What you should do. What you should write out is every line from the one containing "In2B2PSb3 (space group" to the end of the data, exactly and with nothing else.
######
Computed values

* freestanding (001)-oriented monoclinic HfO2 (P21/c) thin film with a thickness of 6 cation layers, 2×1 cell, bare, doped with 1 La for Hf and 1 interstitial H per 53 Å² cell, dopants in the middle layers: r2SCAN on r2SCAN+rVV10 geometries (remark: not checked against measurements) doping reaction energy (reactants: H2O and hexagonal La2O3, by-product: monoclinic HfO2) 0.997 eV per La, magnitude of the doping-induced change in the vacuum-level step 0.22 eV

{"formula": "HfZrO4", "sg": "Pc, #7", "case": "N in an interstitial position (N(i)), polar orthorhombic phase, Hf and Zr in alternate (001) planes, charge -2, spin 1/2, about C1 symmetry, nucleus: Zr with 1 N at 2.11 Å and 7 O at 2.14 to 2.61 Å, 2.11 Å from the atom with the most spin", "xc": "PBEsol on HSE06 geometries", "remark": "this charge is never the stable one", "quadrupole coupling eQVzz/h of ⁹¹Zr [MHz]": 40.0, "net spin on the atom (in its Voronoi cell) [electrons]": -0.001}
{"formula": "m-ZrO2", "case": "vacancy on the Zr sublattice (VZr), charge -3, spin 1/2, about C1 symmetry, nucleus: Zr with 7 O at 1.96 to 2.32 Å, 4.68 Å from the atom with the most spin", "xc": "PBEsol on HSE06 geometries", "remark": "this charge is never the stable one", "quadrupole coupling eQVzz/h of ⁹¹Zr [MHz]": -39.7, "net spin on the atom (in its Voronoi cell) [electrons]": 0.001}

Calculated properties

Task: estimate the HSE06 with independent particles result for CdIn4As4Se [R3m, #160] (wavelength: 1550).
Answer: electronic contribution to the relative permittivity from HSE06 bands at the independent-particle level 9.18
Computed values

- 3C-SiC, B_i center, minimum-energy geometry along the jump path: DFT-HSE06 (remark: not checked against measurements) relaxation volume (charge +3, Fermi level at the valence band top) 1.3 Å³, relaxation volume (charge +3, Fermi level at the conduction band bottom) 0.1 Å³
- InGaZnO4 (P2/m, monoclinic), Ag_Ga center, cation-ordered cell, minimum-energy defect configuration for every charge state: DFT-HSE06 (remark: not checked against measurements) relaxation volume (charge 0) 6.6 Å³, slope of the formation energy with tensile biaxial strain in the (001) plane (charge 0) -161 meV/%, slope of the formation energy with tensile strain under uniaxial stress along [100] (charge 0) -46 meV/%
- wurtzite AlN (P63mc), interstitial Al, in its lowest form at each charge: DFT-r2SCAN (remark: not checked against measurements) relaxation volume (charge +1, Fermi level at the valence band top) 18.0 Å³, relaxation volume (charge +1, Fermi level at the conduction band bottom) 24.8 Å³, slope of the formation energy with tensile biaxial strain in the (001) plane (charge +1, Fermi level at the valence band top) -1 meV/%, slope of the formation energy with tensile strain under uniaxial stress along [100] (charge +1, Fermi level at the valence band top, minimum over orientations) -47 meV/%, slope of the formation energy with tensile strain under uniaxial stress along [100] (charge +1, Fermi level at the valence band top, maximum over orientations) 23 meV/%
- hexagonal GeO2, Hf_Ge center, lowest-energy structure taken separately for each charge: HSEsol (remark: not checked against measurements) relaxation volume (charge 0) 18.6 Å³, slope of the formation energy with tensile biaxial strain in the (001) plane (charge 0) -64 meV/%, slope of the formation energy with tensile strain under uniaxial stress along [100] (charge 0, minimum over orientations) -39 meV/%, slope of the formation energy with tensile strain under uniaxial stress along [100] (charge 0, maximum over orientations) 10 meV/%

PET-OMAD-S (machine-learned potential) predicts that the (100) face of Y₂Pd₂Pb [No. 127] (d_slab = 3.9 Å) has a surface energy σ of 1.25 J m⁻².
DFT (PBEsol) gives the (110) face of ordered CdS₀.₅Se₀.₅ [No. 123] (d_slab = 5.5 Å) a surface energy σ of 0.28 J m⁻².
DFT (PBE) gives the (110) face of FeNi₂Zn [No. 47] (d_slab = 6.1 Å) (remark: doubtful: it includes the strain energy of another functional's geometry) a surface energy σ of 2.04 J m⁻².
RPBE gives the (112̄0) face of ordered Ta₀.₅Nb₀.₅C [No. 187] (d_slab = 7.6 Å) (remark: doubtful: it includes the strain energy of another functional's geometry) a surface energy σ of 2.41 J m⁻².
DFT-LDA gives the (311) surface of Cu [Fm-3m] (8.5 Å film) a surface energy σ of 2.11 J m⁻². Measurements on Cu (Fm-3m) find a mean surface energy of 1.65 J/m² (solid-vapour).
MACE-MPA-0 (machine-learned potential) gives the (010) face of Hf₂NbTi₂C₅ [No. 44] (d_slab = 6.7 Å) a surface energy σ of 2.00 J m⁻².
PET-OMat-S (machine-learned potential) predicts that the (112̄0) face of Al₃P₂As [No. 156] (d_slab = 9.8 Å) has a surface energy σ of 0.81 J m⁻².
DFT (PBEsol) gives the (0001) face of trilithium bismuthide [No. 194] (d_slab = 4.2 Å) a surface energy σ of 0.40 J m⁻².
DFT (PBEsol) predicts that the (100) surface of CeCo2Si2 [I4/mmm] (5.8 Å film) has a surface energy σ of 2.17 J m⁻².
SevenNet-0 (machine-learned potential) predicts that the (110) face of HfTi₂N₂O [No. 107] (d_slab = 6.5 Å) has a surface energy σ of 1.18 J m⁻².
optB86b-vdW gives the (0001) surface of Zr3Al [P63/mmc] (10.0 Å film) (remark: doubtful: it includes the strain energy of another functional's geometry) a surface energy σ of 1.92 J m⁻².
MACE-MPA-0 (machine-learned potential) gives the (100) face of ScNbB₂ [No. 31] (d_slab = 7.9 Å) a surface energy σ of 2.33 J m⁻².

Simulation summary

We ran DFT-PBEsol on a 2D slab of stannous bromide (remark: without LO-TO splitting) and found that its highest Γ-point phonon frequency is 167 cm⁻¹.

We ran DFT-PBE on AgSbSeTe (space group No. 156) ((0001) in-plane biaxial strain of -2%) (remark: without LO-TO splitting) and found that its highest Γ-point phonon frequency is 155 cm⁻¹.

When lead titanium oxide (space group No. 194) (in the unit cell of BaTiO₃) is calculated with PET-OMat-S (machine-learned potential) (remark: without LO-TO splitting), the highest Γ-point phonon frequency is 749 cm⁻¹. In experiments on unstrained PbTiO3 (tetragonal perovskite, P4mm), the highest zone-centre phonon is 626.8 cm⁻¹ (ceramic, 300 K, unpolarised Raman).

We ran PET-OMAD-S+D3(BJ) (machine-learned potential) on a 2D slab of PtSe₄Sn (remark: without LO-TO splitting) and found that its highest Γ-point phonon frequency is 236 cm⁻¹.

When C15 yttrium dialuminide (at a pressure of 2 GPa) is calculated with MACE-MPA-0 (machine-learned potential) (remark: without LO-TO splitting), the highest Γ-point phonon frequency is 345 cm⁻¹.

When Nb₃P₄V (space group No. 25) is calculated with PET-OMat-S (machine-learned potential) (remark: without LO-TO splitting), the highest Γ-point phonon frequency is 411 cm⁻¹.

When Al₅AsP₄ (space group No. 44) is calculated with DFT-PBE (remark: without LO-TO splitting), the highest Γ-point phonon frequency is 436 cm⁻¹.

When zirconium oxide (space group No. 137) is calculated with PW91 (remark: without LO-TO splitting), the highest Γ-point phonon frequency is 623 cm⁻¹. Measurements on it find a highest zone-centre phonon of 648 cm⁻¹ (tetragonal, powder, Raman spectroscopy).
crystal  symmetry  method  remark  conduction-band effective mass [m_e]
In4GaAsP4  R3m  DFT-HSE06  -  0.08
zirconium germanate  Cmmm, No. 65  DFT-r2SCAN  -  0.40
MgCd3SeS3  R3m  LMBJ  -  0.26
Rb2ScCl5  P4/mmm  DFT-r2SCAN  doubtful  2.68
Ba1 Mg1 O2  P4/nmm, No. 129  r2SCAN-L  -  0.54
Al2 Ba1 O6 Sn1  P-3m1, No. 164  optB88-vdW  -  0.41
Al1 Mg1 Nb1 O6 Sr1  F-43m, No. 216  DFT-r2SCAN  -  0.41
At2 H4 Li3 Na3  C222, No. 21  r2SCAN+D3(BJ)  -  0.48
As1 La2 O8 V1  I-4m2, No. 119  mBJ  -  3.36
BaCa2Ta2O8  R3m  r2SCAN+D3(BJ)  -  0.47
Mg2 S3 Se1 Sr2  Pmm2, No. 25  DFT-r2SCAN  -  0.47
Al1 Ga2 N4 Sc1  P3m1, No. 156  DFT-PBEsol  -  0.24
strontium hexafluoroplumbate  R-3, No. 148  DFT-HSE06  -  0.90
Be6 S2 Se5 Zn1  R3m, No. 160  DFT-r2SCAN  -  0.36
KTaF6  R-3m  DFT-PBEsol  -  6.09
Cu3 S2 Tl1  P-3m1, No. 164  HLE16  -  0.44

- KCaP (No. 129): PBEsol polycrystalline shear modulus in the Voigt-Reuss-Hill approximation 21.97 GPa, aggregate Young's modulus Y (VRH) 54.20 GPa, C11 67.03 GPa, C12 8.95 GPa, C13 16.14 GPa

compound & symmetry & case & method & result \\
\hline
ordered Sc$_2$S$_{0.5}$Se$_{2.5}$ & C2/m, No. 12 & uniaxial strain ε = +2.4% along [100] & PET-OMAD-S (machine-learned potential) & ΔE vs. the undeformed cell 3.831 meV atom⁻¹; applied uniaxial stress (σ > 0 for tension) 2.203 GPa \\
B4PAsSb2 & Amm2 & - & r2SCAN & volume 15.3 Å³ per atom \\
ordered Hg$_{0.4}$Zn$_{0.6}$S & R3m, No. 160 & uniaxial strain ε = -1% along [1$\bar{1}$00] & HSE06 & average Poisson strain 0.319 % \\
ordered Mg$_{0.5}$Hg$_{0.5}$S & C2/c, No. 15 & - & r2SCAN & B$_0$ 30 GPa \\
indium arsenide & P6$_3$/mmc, No. 194 & - & r²SCAN-L & density of states N(E) averaged over approximately E$_F$ ± 0.2 eV 0.392 states/eV per atom; mean magnitude of the group velocity on the Fermi surface 6.763 10⁵ m/s \\
Ni$_3$Cd & Pmm2, No. 25 & in the Ni$_3$Ag lattice & HSEsol & calculated energy gap 0.00 eV \\
Sr4CuO5 & I4/m & - & r2SCAN & volume 15.7 Å³ per atom \\
V6Pt7 & R-3m & - & PET-OMat-S (machine-learned potential) & formation enthalpy -0.23 eV atom⁻¹ \\
CuInSn & F$\bar{4}$3m, No. 216 & uniaxial strain ε = +1% along [100] & PBEsol & volume 21.1 Å³ per atom \\
Hg$_5$ZnSe$_5$Te & P3, No. 143 & (0001)-plane biaxial strain: +3%, cell clamped out of plane & OFR2 & calculated energy gap 0.00 eV \\
Mn$_4$NiAl$_5$ & P4/mmm, No. 123 & +1% biaxial strain parallel to (100) & PBEsol & calculated energy gap 0.00 eV \\
Ti$_2$TaSe$_2$Te$_4$ & P3m1, No. 156 & - & LDA & density of states N(E) averaged over approximately E$_F$ ± 0.2 eV 0.806 states/eV per atom \\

Simulation summary

MgBeO2 (space group Cm) was studied in DFT-PBEsol, where its volume equals 9.2 Å³/atom.
Within DFT-PBEsol, AuCu4Sb (space group F-43m) is found to have a bulk modulus of 138 GPa.
Zn3STe2 (space group P3m1) was studied in DFT-PBEsol, where its mean electron mass equals 0.11 m_e.
Within DFT-PBEsol, Ba2SrGa3 (space group P-1) is found to have a transverse speed of sound in a polycrystal of 1.546 km/s and an elastic Debye temperature of 155.8 K.
Within DFT-HSE06, HgGa2PbCl4 (space group C2/m) is found to have a mean electron mass of 0.42 m_e.
Within DFT-r2SCAN, KGaS2 (space group I4/mcm) is found to have an energy of formation of -1.21 eV/atom.
BaCu2GeS3Se (space group P1) ((100) plane strained biaxially by +1%) was studied in DFT-r2SCAN, where its volume equals 23.3 Å³/atom.
PtAu (space group P-3m1) was studied in BEEF-vdW, where its resistivity times mean free path, ρλ (in the basal plane) equals 7.025 10⁻¹⁶ Ω m² and its resistivity times mean free path, ρλ (along c) equals 12.78 10⁻¹⁶ Ω m².
In2B2PSb3 (space group P3m1) was studied in DFT-r2SCAN (remark: without LO-TO splitting), where its top optical phonon equals 633 cm-1.
Within DFT-PBEsol, Cd2Ni3Si (space group R-3m) (remark: without LO-TO splitting) is found to have a top optical phonon of 402 cm-1.
Within GW (G₀W₀@r2SCAN), InZnF3 (space group Pm-3m) is found to have a calculated band gap of 4.93 eV.
GaAl6Sb3As4 (space group C2/m) was studied in PET-MAD-S 1.6 (machine-learned potential) (remark: without LO-TO splitting), where its top optical phonon equals 268 cm-1.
######
Solution to the exercise.
In2B2PSb3 (space group P3m1) was studied in DFT-r2SCAN (remark: without LO-TO splitting), where its top optical phonon equals 633 cm-1.
Within DFT-PBEsol, Cd2Ni3Si (space group R-3m) (remark: without LO-TO splitting) is found to have a top optical phonon of 402 cm-1.
Within GW (G₀W₀@r2SCAN), InZnF3 (space group Pm-3m) is found to have a calculated band gap of 4.93 eV.
GaAl6Sb3As4 (space group C2/m) was studied in PET-MAD-S 1.6 (machine-learned potential) (remark: without LO-TO splitting), where its top optical phonon equals 268 cm-1.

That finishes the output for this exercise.